◆ **Aim of the exercise**:
Search the data below for "VASP"; list each line that holds it.

<<<<

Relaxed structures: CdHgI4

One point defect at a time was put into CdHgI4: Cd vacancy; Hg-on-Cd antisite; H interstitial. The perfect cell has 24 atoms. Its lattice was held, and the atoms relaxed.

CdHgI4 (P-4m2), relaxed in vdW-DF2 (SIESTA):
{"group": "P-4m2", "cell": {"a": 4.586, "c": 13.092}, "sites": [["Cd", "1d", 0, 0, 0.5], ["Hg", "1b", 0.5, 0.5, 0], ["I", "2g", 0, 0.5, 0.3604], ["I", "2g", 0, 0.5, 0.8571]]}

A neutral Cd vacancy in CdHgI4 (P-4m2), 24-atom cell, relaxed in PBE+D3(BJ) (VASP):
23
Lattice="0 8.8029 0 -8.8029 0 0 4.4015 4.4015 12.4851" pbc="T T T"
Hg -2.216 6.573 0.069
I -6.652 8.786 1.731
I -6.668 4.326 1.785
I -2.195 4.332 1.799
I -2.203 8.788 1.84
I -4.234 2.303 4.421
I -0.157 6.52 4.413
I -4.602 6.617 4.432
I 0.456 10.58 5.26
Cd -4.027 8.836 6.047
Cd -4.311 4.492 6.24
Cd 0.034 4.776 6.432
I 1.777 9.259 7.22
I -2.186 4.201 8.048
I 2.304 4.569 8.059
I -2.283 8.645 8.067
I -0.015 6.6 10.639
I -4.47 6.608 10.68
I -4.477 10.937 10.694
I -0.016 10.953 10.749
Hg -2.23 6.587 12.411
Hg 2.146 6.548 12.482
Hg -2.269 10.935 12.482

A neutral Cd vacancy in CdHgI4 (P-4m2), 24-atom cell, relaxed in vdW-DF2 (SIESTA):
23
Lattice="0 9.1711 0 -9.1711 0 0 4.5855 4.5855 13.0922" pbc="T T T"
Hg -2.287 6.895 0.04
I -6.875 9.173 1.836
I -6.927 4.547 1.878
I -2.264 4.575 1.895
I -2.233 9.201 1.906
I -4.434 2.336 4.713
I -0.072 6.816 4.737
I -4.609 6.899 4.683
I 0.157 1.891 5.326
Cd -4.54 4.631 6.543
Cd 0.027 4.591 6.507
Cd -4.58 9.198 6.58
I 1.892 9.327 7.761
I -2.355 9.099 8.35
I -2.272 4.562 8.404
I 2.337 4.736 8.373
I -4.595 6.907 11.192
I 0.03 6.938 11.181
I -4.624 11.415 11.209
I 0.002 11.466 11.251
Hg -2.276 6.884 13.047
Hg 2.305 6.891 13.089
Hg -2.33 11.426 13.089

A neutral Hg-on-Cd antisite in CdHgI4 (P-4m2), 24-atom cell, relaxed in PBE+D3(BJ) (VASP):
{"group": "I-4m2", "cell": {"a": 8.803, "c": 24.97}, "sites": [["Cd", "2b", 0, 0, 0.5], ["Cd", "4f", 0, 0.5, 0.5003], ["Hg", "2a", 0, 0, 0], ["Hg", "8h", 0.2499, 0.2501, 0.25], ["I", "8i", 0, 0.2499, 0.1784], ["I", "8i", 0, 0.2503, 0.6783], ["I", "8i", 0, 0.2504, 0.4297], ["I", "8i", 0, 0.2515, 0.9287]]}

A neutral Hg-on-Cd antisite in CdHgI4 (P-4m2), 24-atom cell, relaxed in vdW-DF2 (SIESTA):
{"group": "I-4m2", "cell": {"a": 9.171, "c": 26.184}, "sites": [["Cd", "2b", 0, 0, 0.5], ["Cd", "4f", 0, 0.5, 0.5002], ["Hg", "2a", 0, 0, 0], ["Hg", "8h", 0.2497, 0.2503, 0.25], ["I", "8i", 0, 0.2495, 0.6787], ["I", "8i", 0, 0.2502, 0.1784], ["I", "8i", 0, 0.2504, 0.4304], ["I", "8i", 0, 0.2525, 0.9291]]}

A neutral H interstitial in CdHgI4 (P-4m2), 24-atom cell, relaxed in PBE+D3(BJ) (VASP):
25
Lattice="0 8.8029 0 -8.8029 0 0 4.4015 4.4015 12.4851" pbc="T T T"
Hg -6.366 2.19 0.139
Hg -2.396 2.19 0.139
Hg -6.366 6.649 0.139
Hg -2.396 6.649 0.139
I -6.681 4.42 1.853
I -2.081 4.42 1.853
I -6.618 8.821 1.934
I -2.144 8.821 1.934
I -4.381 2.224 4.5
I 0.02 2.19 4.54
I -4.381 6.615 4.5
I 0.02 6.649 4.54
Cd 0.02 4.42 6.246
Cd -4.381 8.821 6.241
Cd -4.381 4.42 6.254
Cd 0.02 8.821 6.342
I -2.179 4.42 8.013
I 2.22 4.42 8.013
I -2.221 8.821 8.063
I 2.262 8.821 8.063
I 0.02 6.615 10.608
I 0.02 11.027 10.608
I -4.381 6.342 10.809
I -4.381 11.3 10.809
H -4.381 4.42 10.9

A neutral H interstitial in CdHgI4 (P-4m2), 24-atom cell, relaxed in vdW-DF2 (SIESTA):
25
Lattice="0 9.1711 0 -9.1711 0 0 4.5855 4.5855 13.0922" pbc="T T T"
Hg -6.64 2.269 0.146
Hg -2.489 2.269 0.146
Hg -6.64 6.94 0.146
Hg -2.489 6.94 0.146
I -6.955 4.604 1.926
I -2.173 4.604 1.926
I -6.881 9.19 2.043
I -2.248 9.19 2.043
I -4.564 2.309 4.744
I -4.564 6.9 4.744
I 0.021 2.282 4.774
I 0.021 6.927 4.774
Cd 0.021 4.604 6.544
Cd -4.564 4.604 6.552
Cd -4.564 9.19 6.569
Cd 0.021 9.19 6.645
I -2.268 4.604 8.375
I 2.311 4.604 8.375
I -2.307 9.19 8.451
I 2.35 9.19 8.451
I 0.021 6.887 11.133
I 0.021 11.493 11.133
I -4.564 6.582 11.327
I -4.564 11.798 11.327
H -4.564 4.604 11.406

>>>>
<<<<

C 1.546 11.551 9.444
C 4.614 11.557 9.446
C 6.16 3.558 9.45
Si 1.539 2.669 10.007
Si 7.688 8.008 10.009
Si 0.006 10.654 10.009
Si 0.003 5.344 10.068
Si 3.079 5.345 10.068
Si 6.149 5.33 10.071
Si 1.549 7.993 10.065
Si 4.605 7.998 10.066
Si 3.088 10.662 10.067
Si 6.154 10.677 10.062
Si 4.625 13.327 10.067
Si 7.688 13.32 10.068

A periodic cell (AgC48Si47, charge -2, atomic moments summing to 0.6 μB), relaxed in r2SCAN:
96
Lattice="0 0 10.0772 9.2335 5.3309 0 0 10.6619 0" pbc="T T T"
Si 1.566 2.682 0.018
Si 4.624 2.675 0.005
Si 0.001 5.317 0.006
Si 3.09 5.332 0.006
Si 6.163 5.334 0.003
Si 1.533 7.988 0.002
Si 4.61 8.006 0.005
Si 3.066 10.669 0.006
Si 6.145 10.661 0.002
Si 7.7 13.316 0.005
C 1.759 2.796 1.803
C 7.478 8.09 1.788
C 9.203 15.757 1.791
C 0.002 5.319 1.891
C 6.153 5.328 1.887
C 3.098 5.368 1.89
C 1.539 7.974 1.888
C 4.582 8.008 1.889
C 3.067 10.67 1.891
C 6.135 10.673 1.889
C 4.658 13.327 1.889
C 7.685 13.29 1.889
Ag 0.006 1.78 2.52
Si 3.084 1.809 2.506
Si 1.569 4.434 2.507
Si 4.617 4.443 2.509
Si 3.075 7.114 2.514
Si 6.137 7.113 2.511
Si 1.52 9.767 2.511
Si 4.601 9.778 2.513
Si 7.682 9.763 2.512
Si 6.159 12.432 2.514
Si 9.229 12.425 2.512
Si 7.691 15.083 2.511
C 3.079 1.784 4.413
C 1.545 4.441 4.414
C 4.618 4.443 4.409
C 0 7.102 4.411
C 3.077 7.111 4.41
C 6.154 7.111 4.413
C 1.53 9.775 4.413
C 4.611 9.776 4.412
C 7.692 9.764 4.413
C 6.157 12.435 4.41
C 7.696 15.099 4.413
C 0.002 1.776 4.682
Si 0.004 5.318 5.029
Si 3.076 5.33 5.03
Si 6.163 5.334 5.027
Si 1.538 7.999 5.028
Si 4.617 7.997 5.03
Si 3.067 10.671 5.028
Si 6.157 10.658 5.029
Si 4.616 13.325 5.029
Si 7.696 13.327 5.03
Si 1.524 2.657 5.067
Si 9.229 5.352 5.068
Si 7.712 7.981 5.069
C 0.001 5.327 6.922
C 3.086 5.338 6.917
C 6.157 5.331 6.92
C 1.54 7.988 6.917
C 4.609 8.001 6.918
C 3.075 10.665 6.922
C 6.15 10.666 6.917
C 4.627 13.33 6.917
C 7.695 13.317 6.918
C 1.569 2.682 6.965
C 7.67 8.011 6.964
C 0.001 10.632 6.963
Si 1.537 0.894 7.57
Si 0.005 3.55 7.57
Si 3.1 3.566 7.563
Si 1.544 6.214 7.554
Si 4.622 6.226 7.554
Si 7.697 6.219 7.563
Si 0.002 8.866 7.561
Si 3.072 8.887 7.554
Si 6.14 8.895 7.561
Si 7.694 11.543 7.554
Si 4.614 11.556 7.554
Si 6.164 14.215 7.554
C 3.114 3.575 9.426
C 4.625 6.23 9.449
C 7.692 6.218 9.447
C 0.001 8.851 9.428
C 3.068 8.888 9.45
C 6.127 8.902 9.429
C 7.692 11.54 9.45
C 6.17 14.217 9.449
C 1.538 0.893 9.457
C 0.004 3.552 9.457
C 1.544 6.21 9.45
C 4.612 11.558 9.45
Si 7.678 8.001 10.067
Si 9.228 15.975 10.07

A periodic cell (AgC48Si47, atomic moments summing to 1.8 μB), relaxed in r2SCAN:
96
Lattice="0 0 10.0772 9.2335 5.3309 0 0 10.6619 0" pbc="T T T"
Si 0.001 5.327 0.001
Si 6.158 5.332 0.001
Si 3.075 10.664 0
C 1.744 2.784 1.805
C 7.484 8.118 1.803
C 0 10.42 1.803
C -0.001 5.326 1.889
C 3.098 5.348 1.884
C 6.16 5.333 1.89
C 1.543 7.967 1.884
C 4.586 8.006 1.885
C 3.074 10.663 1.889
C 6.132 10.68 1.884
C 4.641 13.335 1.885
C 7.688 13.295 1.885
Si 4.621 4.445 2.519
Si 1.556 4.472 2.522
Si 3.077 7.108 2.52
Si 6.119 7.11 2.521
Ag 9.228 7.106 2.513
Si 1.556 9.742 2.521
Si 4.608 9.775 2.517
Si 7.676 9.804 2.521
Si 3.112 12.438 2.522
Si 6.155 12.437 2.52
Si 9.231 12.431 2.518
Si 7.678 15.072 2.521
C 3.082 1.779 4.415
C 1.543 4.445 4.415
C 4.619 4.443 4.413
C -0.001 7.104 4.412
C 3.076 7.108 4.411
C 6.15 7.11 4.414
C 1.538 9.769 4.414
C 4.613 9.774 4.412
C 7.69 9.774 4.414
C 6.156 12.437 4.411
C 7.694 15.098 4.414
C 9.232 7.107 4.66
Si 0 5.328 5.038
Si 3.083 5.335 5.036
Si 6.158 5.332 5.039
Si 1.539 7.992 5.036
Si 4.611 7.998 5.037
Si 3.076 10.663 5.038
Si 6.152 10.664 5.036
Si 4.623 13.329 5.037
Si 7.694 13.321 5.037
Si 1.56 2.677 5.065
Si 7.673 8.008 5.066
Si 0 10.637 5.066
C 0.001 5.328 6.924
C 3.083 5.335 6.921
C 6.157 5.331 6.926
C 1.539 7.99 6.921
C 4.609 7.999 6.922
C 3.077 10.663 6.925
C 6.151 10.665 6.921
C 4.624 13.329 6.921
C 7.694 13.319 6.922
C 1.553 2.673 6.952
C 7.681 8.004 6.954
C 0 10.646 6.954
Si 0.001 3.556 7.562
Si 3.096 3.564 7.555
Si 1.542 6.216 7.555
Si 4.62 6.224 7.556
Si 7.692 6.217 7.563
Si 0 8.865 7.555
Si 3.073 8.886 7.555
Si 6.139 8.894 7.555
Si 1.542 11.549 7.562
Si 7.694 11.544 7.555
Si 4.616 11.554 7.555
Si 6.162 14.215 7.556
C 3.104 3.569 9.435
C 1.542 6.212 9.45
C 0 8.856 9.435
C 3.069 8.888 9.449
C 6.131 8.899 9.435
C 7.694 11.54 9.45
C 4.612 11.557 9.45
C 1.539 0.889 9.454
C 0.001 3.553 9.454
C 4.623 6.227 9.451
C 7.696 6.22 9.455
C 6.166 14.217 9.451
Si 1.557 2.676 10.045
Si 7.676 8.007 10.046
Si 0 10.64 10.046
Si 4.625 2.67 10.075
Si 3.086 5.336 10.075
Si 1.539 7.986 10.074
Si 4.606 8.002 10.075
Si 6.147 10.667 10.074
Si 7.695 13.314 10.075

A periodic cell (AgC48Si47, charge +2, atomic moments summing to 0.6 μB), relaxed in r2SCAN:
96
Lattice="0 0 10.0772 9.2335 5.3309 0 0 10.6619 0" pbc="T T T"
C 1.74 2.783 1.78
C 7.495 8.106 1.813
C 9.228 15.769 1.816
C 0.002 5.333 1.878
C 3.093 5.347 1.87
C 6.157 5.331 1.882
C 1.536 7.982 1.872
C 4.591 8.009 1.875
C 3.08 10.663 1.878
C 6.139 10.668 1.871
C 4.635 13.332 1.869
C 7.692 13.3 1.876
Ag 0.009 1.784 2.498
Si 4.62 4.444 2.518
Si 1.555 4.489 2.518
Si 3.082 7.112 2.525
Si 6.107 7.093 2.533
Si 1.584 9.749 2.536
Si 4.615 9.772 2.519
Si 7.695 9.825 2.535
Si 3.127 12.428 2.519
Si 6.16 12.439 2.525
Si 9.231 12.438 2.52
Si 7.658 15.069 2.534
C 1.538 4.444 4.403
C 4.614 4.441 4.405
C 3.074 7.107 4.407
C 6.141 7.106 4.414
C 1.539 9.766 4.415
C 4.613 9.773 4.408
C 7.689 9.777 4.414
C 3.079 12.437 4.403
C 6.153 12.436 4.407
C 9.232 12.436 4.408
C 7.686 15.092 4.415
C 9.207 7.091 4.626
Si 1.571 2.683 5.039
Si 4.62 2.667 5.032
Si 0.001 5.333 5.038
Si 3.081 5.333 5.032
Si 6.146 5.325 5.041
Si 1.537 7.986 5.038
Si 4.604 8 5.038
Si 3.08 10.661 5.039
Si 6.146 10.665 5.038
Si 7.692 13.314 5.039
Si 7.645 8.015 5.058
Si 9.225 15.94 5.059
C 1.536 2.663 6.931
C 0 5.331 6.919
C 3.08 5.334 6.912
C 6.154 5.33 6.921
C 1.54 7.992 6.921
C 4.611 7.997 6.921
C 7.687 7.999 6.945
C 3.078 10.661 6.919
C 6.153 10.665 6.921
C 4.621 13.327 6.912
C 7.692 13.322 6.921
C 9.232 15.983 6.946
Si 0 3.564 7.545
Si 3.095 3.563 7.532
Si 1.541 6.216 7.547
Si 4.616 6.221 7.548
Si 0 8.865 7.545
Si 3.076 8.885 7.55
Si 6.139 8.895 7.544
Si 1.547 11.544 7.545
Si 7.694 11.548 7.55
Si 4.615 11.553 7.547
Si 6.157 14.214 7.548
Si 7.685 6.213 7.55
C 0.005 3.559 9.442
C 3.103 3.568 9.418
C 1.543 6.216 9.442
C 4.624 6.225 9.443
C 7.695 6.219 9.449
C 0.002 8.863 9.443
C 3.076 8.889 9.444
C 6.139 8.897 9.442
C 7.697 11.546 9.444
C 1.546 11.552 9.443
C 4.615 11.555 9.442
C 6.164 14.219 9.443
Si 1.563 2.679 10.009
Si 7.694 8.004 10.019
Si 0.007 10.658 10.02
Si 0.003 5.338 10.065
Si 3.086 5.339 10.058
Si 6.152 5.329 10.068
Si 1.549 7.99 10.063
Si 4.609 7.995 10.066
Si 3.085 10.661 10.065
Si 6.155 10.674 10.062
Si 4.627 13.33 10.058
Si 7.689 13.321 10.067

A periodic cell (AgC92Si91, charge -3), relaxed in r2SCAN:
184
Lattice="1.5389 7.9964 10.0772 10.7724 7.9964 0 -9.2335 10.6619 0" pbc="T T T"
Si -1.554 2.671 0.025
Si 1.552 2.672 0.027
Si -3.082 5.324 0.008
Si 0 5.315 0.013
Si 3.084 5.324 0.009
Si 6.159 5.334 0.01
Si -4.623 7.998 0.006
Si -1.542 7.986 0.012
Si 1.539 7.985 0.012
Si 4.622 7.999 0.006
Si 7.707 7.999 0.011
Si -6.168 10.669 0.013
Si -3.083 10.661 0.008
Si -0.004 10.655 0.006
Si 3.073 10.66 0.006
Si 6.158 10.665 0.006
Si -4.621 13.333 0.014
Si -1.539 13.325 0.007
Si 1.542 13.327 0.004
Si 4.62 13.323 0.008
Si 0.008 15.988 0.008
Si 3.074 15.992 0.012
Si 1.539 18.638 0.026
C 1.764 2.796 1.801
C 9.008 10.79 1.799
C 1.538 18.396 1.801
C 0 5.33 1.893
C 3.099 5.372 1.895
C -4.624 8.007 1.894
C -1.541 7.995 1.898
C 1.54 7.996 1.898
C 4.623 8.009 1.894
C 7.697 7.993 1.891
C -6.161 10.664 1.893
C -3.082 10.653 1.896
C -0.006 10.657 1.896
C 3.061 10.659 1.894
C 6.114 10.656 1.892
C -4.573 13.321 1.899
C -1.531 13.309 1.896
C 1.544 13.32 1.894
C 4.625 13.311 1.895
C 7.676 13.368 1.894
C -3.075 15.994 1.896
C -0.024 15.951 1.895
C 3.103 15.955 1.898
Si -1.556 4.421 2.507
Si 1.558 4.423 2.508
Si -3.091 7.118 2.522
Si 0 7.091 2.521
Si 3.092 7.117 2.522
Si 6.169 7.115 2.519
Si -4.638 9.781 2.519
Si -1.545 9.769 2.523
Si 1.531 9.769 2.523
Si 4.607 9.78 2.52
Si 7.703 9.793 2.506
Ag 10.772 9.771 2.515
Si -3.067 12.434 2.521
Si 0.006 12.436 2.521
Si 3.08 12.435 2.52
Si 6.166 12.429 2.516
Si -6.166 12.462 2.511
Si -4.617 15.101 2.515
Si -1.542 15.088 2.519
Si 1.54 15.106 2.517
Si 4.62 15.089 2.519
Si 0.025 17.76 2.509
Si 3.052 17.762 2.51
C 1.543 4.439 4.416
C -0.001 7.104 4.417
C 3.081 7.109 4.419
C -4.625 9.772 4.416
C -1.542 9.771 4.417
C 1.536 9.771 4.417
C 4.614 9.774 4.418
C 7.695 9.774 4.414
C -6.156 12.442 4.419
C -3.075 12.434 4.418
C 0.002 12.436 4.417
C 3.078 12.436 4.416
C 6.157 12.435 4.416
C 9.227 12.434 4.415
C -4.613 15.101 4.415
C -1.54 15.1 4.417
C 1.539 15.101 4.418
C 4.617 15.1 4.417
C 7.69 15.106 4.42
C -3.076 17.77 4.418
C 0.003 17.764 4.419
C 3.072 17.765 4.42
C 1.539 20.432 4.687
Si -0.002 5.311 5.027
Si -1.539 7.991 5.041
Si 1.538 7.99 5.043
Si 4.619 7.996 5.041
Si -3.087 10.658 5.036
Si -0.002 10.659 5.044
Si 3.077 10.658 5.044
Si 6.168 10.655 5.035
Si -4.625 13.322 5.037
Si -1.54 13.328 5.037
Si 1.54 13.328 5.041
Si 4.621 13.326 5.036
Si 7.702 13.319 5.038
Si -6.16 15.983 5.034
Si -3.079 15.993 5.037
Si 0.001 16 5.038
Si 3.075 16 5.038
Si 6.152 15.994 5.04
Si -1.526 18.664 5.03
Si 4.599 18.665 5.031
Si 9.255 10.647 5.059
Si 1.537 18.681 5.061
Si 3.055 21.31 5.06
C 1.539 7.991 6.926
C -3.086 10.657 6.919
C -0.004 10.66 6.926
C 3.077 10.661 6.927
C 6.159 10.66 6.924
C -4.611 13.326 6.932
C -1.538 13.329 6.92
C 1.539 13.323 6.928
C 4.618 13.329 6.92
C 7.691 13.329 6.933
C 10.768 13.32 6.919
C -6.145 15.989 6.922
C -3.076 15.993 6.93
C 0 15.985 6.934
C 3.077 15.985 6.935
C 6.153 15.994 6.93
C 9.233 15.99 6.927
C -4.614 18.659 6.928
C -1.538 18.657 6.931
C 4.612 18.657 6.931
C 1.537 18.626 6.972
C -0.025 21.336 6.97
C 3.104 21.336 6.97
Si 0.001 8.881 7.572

>>>>

◆ **Answer section**:
A neutral Cd vacancy in CdHgI4 (P-4m2), 24-atom cell, relaxed in PBE+D3(BJ) (VASP):
A neutral Hg-on-Cd antisite in CdHgI4 (P-4m2), 24-atom cell, relaxed in PBE+D3(BJ) (VASP):
A neutral H interstitial in CdHgI4 (P-4m2), 24-atom cell, relaxed in PBE+D3(BJ) (VASP):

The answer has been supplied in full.